Data Exploration using Example-based Methods

Matteo Lissandrini, Davide Mottin, Themis Palpanas, Yannis Velegrakis

Synthesis Lectures on Data Management

Example-based approaches and book outline

Example-based approaches and book outline

TL;DR

A lecture-style book on example-based approaches

  • For exploratory tasks using examples instead of queries to retrieve data
  • Connecting the different works in the area
  • Providing novel insights to the use of machine learning for user understanding
  • Highlighting visionary research directions on the area of example-based tasks and learning

Abstract

Data usually comes in a plethora of formats and dimensions, rendering the exploration and information extraction processes challenging. Thus, being able to perform exploratory analyses in the data with the intent of having an immediate glimpse on some of the data properties is becoming crucial.
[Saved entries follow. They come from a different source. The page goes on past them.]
Calculated properties

r2SCAN+U gives popovite (Cu<sub>5</sub>O<sub>2</sub>(AsO<sub>4</sub>)<sub>2</sub>) (window: 400 650) a frequency of the strongest IR mode between 400 and 650 cm⁻¹ of 487 cm⁻¹, an integrated intensity of the strongest infrared band in the 400–650 cm⁻¹ region of 1019 km/mol per formula unit, a ΣI_IR/V (400–650 cm⁻¹) of 16.83 km/mol per Å³, a relative contribution of the most intense infrared peak in the range 400–650 cm⁻¹ to the total intensity of the whole spectrum of 12 % and an ω<sub>max</sub>(Γ) without LO-TO splitting of 907 cm⁻¹.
Computed values

Ca3La2Ag3NbF18 [Pm]
functional: r2SCAN
remark: the magnetic order is undecided
maximum local magnetic moment: 1.01 Bohr magnetons
magnetic polarization J: 0.06 T
lowest energy among non-FM spin configurations, referenced to FM: 0.0 meV per magnetic atom

SrZn2As2 [P-3m1]
functional: an optimally tuned hybrid (PBE-based)
tuned percentage of short-range HF exchange: 25.0 %
spread Ω of the Wannier function used in the optimal tuning: 3.91 Å²

HfTeO$_{5}$ [P2$_{1}$/c]
functional: HSE06
theoretical minimum direct band gap: 4.16 eV
theoretical band gap with SOC: 4.16 eV

BiInO$_{2}$ [Pnma]
functional: r²SCAN+rVV10
bulk modulus K: 129 GPa

arsenopyrite-type RuAsS, neutral S vacancy
functional: r²SCAN+rVV10
ΔM$_{tot}$ per vacancy: 0.00 Bohr magnetons

Ba$_{3}$InRu$_{2}$O$_{9}$ (0001) surface [P6$_{3}$/mmc]
functional: r2SCAN
surface formation energy: 0.97 J/m2

Zr5Sb3N [P63/mcm], (10-10) surface
functional: r2SCAN
surface formation energy: 1.17 J/m2

HfRh$_{3}$B (210) surface [Pm-3m]
functional: r²SCAN+rVV10
electron work function: 4.22 eV

IrSe2 [Pnma]
functional: r2SCAN
degree of elongation of the equilibrium particle shape: 1.33
Wulff shape flatness: 1.19
percentage area of the main crystallographic form in the equilibrium habit: 29 %
average surface energy γ$_{avg}$ of the Wulff particle: 0.809 J/m2
energy of formation of a 5 nm nanocrystal: -0.284 eV/atom
sphericity of the Wulff shape: 0.90

Zr$_{3}$AsTe$_{3}$ [P6$_{3}$/m]
functional: r2SCAN
crystal density: 5.94 g cm⁻³
energy relative to the most stable decomposition products: 5 meV/atom
E$_{coh}$ per atom: 4.97 eV/atom
electronic DOS g(E$_{F}$): 0.54 per eV per atom

Zr$_{5}$RuSb$_{2}$ [I4/mcm]
functional: PBEsol
crystal density: 7.94 g cm⁻³
energy relative to the most stable decomposition products: 67 meV/atom
electronic DOS g(E$_{F}$): 1.24 per eV per atom

UTiC$_{2}$ (10-14) surface [R-3m]
functional: r2SCAN
electron work function: 2.64 eV

Ta$_{4}$CoC$_{2}$ (130) surface [Cmcm]
functional: r2SCAN
remark: on (130), O next to Ta, H to Co and Ta
dissociation barrier of adsorbed H$_{2}$O (r2SCAN): 0.27 eV
E$_{ads}$(dissociated H$_{2}$O, adjacent fragments, r2SCAN): -2.54 eV
transition-state energy E$_{TS}$ for dissociative adsorption of H$_{2}$O (r²SCAN): -0.657 eV

Er$_{2}$SnI$_{2}$ [R-3m]
functional: HSE06
remark: 4f levels left out
theoretical minimum direct band gap: 0.88 eV

Bi24V2O41 [P222], F on O's site
functional: r²SCAN, against HSE06's band edges
dopant donor ionization energy E$_{C}$ − E$_{D}$: 0.94 eV
depth of the defect's deepest level from the nearer band edge: 0.94 eV
energy of the defect's acceptor level (E$_{VBM}$ = 0): 1.86 eV

tetragonal Mo$_{5}$Si$_{3}$ (001) surface
functional: the study of adsorption in BEEF-vdW (on RPBE's structures)
BEEF-vdW ensemble standard deviation of the CO adsorption energy: 0.14 eV

Zr$_{3}$Ni$_{2}$Ge$_{3}$ [Cmcm]
functional: r2SCAN
bulk modulus K: 156 GPa

CsVO$_{3}$ [Pbcm]
functional: HSE06
theoretical band gap E$_{g}$: 4.71 eV
lab value: optical gap 3.4 eV (absorption edge, approximate)

ScCoC$_{2}$ (001) surface [P4/nmm]
functional: r2SCAN
r2SCAN-calculated energy of nondissociative adsorption of NH$_{3}$: -0.82 eV

NbV5C3 [C2/m], (110) surface
functional: r²SCAN+rVV10
surface formation energy: 3.27 J/m2

SmBiS$_{3}$ [Pnma]
functional: r²SCAN+rVV10
crystal density: 6.35 g cm⁻³
energy relative to the most stable decomposition products: 9 meV/atom

Hf5ZrN5 [C2/m], (010) surface
functional: r2SCAN
remark: on (010), nearest to Hf
dissociation barrier of adsorbed H$_{2}$O (r2SCAN): 0.23 eV
transition-state energy E$_{TS}$ for dissociative adsorption of H$_{2}$O (r²SCAN): -0.592 eV

Ti$_{10}$Ge$_{3}$Si$_{3}$ [P-62m]
functional: r2SCAN
crystal density: 5.17 g cm⁻³
energy relative to the most stable decomposition products: 2 meV/atom
E$_{coh}$ per atom: 5.30 eV/atom
electronic DOS g(E$_{F}$): 0.51 per eV per atom

Nb3Rh [Pm-3n]
functional: r2SCAN
magnetization M: 0.00 μB per atom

wurtzite Al0.67Sc0.33N alloyed with Y at 16.7% of the cation sites, (0001) film at +3% biaxial strain, one quasi-random Al24Sc16Y8N48 cell
functional: DFT-LDA
remark: the same calculation in r2SCAN+rVV10 missed its lab check
optical dielectric constant normal to the c-axis: 6.01
electronic contribution-only relative permittivity ε_∞,33, 3 ∥ c: 6.57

Exploratory analyses should be simple enough to avoid complicate declarative languages (such as SQL) and mechanisms, and at the same time retain the flexibility and expressiveness of such languages. Recently, we have witnessed a rediscovery of the so called example-based methods, in which the user, or the analyst circumvents query languages by using examples as input. An example is a representative of the intended results, or in other words, an item from the result set. Example-based methods exploit inherent characteristics of the data to infer the results that the user has in mind, but may not able to (easily) express. They can be useful in cases where a user is looking for information in an unfamiliar dataset, when the task is particularly challenging like finding duplicate items, or simply when they are exploring the data. In this book, we present an excursus over the main methods for exploratory analysis, with a particular focus on example-based methods. We show how that different data types require different techniques, and present algorithms that are specifically designed for relational, textual, and graph data. The book presents also the challenges and the new frontiers of machine learning in online settings which recently attracted the attention of the database community. The lecture concludes with a vision for further research and applications in this area.